All the studied compounds are in a high-spin state at room temperature and, with the exception of complex III (measurements on an air-sealed sample), pass into a low-spin state at T < 250–120 K. It should be noted that the most complete transition is observed for complexes I and Ia. In this case, the transitions are accompanied by a reversible color change from orange to various shades of red-violet (an example of a color change for complex Ia is shown in the box in Figure 4a). The values of the effective magnetic moments of dehydrated complexes Ia, IIa and IIIa in the high-spin state at maximum temperature is 5.14, 5.28 and 4.61 μ_β, respectively. For the initial complexes I–III, the values 5.26, 5.35 and 4.73 μ_β, are observed. The obtained values of µ_eff differ from the spin only value of 4.9 μ_β, however, they range within the experimental values of 4.6–5.7 μ_β for Fe (II) [21,22]. For complexes I and Ia in the LS form, there is a small residual effective magnetic moment, which may be due to van Vleck temperature-independent paramagnetism. For compound I, the residual magnetic moment is 0.3 μ_β; for Ia it is 0.6 μ_β. In the cases of IIa and IIIa, as well as complex II, the lowest values at the temperature of liquid nitrogen are 3.92, 3.43 and 3.94 μ_β, respectively.
***
Prompt => Using the passage on the magnetic behavior of the complexes, explain in one or two sentences why complexes I and Ia may show a small residual effective magnetic moment in the LS form.

Dataset content =>
***
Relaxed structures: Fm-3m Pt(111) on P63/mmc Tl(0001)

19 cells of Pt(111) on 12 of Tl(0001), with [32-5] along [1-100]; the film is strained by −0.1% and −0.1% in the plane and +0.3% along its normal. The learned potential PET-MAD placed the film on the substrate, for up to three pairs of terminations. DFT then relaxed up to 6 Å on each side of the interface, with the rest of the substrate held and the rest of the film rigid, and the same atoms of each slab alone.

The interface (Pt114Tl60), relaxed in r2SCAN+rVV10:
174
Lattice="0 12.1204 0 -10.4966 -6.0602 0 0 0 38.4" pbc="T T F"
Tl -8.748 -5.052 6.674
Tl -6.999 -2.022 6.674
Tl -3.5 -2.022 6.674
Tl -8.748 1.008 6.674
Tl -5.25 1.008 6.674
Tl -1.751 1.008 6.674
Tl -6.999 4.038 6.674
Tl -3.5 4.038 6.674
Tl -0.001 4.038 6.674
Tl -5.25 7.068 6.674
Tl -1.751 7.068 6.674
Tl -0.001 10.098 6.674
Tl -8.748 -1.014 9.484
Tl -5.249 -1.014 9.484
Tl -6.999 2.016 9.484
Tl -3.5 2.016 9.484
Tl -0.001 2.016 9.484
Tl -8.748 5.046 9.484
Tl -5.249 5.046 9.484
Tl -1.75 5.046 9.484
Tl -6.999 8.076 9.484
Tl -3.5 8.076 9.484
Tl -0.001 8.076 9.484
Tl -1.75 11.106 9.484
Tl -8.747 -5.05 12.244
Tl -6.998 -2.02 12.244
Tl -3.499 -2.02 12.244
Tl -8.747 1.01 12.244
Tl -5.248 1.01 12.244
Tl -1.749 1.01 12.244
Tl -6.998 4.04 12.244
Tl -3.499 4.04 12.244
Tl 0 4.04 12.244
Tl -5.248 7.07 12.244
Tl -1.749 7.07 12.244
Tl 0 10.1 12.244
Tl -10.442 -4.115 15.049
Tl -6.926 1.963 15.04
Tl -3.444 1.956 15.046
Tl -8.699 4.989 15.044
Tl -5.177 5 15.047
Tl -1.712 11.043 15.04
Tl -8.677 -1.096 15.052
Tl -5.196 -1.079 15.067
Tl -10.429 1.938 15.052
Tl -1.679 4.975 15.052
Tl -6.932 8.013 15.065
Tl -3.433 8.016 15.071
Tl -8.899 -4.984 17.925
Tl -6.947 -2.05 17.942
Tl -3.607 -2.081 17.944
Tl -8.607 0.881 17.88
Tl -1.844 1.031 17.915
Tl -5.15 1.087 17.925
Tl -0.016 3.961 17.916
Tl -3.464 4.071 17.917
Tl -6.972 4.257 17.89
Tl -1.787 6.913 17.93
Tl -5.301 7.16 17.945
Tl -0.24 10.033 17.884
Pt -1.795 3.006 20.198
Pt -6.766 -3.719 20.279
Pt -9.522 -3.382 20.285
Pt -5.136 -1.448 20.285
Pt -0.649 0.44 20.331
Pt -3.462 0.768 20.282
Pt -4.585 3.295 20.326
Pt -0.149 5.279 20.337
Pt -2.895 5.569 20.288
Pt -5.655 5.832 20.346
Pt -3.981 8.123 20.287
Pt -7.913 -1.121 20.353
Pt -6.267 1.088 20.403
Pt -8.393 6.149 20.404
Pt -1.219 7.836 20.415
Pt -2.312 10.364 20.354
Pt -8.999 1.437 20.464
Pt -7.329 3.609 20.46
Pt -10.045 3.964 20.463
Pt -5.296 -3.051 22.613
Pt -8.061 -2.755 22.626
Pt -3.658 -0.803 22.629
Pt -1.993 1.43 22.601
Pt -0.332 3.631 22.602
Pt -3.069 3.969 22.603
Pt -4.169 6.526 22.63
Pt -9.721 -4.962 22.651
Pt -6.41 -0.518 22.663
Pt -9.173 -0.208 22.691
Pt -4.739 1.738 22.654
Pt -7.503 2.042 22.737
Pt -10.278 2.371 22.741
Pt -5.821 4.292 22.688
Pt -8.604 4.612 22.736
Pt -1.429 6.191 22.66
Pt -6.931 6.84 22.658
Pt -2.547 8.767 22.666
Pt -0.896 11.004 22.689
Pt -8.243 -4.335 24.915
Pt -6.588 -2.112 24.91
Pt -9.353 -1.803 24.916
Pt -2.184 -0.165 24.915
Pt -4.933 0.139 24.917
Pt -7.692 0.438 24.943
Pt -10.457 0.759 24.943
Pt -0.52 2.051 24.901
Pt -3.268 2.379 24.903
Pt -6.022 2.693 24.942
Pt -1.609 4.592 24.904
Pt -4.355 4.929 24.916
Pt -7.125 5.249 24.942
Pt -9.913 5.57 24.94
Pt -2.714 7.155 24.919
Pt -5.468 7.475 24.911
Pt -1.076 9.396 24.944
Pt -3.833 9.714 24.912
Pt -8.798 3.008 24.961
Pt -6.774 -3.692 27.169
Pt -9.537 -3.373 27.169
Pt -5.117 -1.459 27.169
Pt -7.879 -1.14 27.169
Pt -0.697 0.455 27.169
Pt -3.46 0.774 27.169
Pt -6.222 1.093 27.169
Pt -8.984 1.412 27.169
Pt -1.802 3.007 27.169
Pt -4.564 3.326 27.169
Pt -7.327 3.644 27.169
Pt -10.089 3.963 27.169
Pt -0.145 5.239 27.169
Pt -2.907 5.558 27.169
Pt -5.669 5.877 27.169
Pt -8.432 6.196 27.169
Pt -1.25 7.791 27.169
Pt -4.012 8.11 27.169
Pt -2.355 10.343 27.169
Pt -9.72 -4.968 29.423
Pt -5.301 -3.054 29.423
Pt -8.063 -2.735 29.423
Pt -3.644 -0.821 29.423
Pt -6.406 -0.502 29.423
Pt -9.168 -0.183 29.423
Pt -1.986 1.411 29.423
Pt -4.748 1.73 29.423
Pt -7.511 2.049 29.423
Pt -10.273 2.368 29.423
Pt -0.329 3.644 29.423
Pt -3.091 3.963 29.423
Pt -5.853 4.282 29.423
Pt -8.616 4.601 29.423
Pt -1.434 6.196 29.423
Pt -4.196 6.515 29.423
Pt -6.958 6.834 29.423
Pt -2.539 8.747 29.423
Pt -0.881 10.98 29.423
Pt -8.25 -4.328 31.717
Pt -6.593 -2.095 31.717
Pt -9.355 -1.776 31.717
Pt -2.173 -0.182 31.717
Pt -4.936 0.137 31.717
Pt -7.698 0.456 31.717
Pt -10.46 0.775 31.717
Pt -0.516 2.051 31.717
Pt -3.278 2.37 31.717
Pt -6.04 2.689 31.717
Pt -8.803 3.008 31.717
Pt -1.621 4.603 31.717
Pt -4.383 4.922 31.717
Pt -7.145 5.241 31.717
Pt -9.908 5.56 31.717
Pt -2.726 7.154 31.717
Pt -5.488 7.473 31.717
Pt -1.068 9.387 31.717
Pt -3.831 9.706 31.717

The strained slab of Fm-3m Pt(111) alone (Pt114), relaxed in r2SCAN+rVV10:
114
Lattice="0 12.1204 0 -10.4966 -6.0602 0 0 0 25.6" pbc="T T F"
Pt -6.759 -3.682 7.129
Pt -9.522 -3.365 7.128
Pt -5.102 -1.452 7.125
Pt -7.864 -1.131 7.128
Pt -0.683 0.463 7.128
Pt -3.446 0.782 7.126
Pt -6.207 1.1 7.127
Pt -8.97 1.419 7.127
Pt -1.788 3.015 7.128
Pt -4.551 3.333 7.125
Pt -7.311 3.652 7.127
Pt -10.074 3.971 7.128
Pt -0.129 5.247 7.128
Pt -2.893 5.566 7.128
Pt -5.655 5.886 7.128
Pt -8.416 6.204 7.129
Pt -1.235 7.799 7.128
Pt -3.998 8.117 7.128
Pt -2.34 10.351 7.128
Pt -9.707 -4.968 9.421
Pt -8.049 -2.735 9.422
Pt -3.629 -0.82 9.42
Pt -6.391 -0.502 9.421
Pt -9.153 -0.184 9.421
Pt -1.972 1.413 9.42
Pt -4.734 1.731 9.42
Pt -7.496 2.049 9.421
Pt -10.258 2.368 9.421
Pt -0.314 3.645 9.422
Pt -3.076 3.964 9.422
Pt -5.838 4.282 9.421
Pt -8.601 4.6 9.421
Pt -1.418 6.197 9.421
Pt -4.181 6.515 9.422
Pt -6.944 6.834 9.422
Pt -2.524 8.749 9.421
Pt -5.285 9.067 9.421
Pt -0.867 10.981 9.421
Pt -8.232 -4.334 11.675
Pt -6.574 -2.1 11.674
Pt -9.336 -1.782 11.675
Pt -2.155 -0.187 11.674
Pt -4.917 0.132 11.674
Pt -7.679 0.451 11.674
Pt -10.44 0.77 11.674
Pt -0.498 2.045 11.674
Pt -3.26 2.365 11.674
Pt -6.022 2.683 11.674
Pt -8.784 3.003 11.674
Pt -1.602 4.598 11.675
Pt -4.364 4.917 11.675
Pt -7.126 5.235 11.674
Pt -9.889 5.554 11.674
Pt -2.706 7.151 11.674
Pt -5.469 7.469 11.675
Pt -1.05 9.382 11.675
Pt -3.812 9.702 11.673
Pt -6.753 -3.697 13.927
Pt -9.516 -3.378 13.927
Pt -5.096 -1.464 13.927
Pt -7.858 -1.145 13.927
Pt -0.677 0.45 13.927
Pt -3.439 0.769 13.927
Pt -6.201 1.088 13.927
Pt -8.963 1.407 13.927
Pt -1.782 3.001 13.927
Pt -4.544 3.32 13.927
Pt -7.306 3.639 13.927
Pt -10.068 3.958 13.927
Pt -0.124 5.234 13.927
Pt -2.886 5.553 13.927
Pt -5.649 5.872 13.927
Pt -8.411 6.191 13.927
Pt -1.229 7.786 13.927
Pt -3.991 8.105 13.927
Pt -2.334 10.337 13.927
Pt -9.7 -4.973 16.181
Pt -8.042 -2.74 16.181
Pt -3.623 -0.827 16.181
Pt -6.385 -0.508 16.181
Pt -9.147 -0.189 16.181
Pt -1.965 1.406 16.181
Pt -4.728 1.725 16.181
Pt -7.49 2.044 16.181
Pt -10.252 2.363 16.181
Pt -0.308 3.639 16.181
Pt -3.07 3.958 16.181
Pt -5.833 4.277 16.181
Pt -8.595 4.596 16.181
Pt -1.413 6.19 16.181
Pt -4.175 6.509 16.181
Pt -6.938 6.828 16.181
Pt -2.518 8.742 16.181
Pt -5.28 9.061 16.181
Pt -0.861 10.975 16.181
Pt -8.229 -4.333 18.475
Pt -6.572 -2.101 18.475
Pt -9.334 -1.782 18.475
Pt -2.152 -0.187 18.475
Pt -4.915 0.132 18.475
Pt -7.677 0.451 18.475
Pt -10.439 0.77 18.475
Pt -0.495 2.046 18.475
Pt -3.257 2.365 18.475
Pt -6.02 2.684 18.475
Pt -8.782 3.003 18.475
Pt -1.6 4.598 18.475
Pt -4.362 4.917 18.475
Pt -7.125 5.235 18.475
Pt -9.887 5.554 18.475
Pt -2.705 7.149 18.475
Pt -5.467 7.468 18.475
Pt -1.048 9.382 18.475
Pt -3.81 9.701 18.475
***
Written reply => The small residual effective magnetic moment of complexes I and Ia in the LS form may be due to van Vleck temperature-independent paramagnetism.